According to the passage on dividers for particulate material, what releases a sample placed in the upper hopper of the Boerner-type divider?

SELECTED PASSAGE:
++++++++++++++++++++
The present invention relates to a divider for dividing a sample of
particulate material into two substantially identical portions.
BACKGROUND
In the field of agriculture, it is common to take samples of various grains
to measure various conditions indicative of the quality of the grain. To
perform
different tests, it is often desirable to separate a given sample of grain
into two equal
parts with an even distribution of grain among each of the two parts. A known
device
for separating a sample into two equal parts is a Boerner-type divider. The
divider is
gravity operated so that a sample placed in an upper hopper is released by a
valve to
be evenly disbursed over a cone with evenly spaced separations. A complex
manifold structure redirects the separated streams of grain into an inner
funnel and an
outer funnel respectively which empty into two separate collecting pans which
at the
bottom. While very effective, the configuration of the Boerner-type divider
involves a
very complex arrangement of parts to form the manifold structure which is
accordingly
very costly to manufacture.
++++++++++++++++++++
GIVEN DATA:
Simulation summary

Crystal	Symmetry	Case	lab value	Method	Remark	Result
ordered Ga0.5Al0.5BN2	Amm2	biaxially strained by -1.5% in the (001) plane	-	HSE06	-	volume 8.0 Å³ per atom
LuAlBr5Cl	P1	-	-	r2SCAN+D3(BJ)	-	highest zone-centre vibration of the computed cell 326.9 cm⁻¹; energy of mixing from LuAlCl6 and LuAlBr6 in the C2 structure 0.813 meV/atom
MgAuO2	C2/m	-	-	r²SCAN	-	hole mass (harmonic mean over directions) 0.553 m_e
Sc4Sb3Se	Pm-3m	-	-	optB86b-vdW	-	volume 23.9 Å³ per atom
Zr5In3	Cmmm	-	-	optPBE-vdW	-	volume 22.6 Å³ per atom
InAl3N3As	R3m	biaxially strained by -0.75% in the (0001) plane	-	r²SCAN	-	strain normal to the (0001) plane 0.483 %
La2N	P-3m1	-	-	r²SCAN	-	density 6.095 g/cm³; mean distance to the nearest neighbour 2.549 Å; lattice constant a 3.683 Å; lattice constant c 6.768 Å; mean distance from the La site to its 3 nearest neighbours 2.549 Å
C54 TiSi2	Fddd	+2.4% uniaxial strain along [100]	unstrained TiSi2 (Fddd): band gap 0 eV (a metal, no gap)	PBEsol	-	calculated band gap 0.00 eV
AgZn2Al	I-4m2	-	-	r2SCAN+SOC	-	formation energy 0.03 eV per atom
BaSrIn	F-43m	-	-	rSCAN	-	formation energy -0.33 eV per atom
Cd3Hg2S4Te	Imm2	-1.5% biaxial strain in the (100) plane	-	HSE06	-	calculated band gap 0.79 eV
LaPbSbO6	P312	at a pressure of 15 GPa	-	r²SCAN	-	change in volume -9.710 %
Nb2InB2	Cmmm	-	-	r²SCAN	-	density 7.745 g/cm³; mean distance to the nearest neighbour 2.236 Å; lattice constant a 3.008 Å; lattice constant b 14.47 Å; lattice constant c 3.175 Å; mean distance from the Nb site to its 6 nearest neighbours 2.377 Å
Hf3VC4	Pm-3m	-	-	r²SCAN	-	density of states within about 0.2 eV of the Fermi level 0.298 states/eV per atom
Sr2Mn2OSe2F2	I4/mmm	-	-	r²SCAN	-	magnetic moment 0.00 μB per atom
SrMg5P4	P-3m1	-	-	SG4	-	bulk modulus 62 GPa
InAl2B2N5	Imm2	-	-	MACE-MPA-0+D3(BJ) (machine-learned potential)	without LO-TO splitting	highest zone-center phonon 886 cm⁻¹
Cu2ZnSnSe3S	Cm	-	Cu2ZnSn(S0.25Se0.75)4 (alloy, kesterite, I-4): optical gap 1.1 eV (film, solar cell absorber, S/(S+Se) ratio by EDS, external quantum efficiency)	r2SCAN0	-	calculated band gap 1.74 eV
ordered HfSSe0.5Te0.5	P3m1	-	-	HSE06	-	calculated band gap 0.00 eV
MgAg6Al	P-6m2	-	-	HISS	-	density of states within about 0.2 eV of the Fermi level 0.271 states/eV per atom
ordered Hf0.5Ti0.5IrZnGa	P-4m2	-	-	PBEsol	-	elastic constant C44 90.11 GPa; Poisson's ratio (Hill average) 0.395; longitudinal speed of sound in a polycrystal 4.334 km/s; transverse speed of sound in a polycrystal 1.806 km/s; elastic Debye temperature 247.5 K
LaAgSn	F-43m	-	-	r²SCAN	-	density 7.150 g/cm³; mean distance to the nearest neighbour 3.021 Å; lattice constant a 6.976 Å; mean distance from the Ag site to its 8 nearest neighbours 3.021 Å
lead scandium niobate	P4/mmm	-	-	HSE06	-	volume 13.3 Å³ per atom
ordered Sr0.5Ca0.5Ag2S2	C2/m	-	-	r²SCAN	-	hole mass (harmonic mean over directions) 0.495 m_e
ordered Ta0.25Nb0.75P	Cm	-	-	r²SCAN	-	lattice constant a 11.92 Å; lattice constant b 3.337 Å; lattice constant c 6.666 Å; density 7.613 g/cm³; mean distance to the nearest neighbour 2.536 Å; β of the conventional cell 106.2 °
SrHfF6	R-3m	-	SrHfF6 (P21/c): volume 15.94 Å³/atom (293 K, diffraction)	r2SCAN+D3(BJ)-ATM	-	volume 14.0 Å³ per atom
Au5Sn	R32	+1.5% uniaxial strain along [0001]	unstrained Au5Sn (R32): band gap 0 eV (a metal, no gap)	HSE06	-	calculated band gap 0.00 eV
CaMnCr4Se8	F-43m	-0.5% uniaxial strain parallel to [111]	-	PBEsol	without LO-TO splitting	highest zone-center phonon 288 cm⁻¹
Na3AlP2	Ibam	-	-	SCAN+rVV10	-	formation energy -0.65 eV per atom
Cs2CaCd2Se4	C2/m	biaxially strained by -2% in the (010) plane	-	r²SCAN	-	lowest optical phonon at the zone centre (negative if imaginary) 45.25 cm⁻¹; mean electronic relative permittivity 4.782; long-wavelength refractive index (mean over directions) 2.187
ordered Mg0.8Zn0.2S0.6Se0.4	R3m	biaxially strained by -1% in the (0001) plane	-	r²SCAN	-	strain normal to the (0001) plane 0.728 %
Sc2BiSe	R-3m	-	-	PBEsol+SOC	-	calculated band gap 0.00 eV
++++++++++++++++++++
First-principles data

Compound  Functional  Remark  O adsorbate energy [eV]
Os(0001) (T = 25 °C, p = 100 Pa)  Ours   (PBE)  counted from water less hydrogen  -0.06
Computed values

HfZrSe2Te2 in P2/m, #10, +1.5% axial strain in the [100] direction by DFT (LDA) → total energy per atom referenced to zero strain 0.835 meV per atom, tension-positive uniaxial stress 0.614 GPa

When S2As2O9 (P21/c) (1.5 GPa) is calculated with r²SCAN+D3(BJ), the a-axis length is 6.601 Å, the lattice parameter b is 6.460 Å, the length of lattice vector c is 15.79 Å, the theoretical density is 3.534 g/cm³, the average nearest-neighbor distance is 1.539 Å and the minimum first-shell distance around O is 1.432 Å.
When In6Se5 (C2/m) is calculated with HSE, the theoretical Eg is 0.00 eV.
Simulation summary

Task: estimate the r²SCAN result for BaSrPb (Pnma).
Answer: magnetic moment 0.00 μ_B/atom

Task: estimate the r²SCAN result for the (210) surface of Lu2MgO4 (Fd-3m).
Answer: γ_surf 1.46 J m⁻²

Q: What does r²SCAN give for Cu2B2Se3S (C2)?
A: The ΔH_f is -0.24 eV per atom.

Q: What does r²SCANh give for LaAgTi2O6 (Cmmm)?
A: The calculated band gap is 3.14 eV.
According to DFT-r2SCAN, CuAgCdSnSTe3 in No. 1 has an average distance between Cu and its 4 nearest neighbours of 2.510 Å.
++++++++++++++++++++
RESULT OF THIS EXERCISE:
A valve.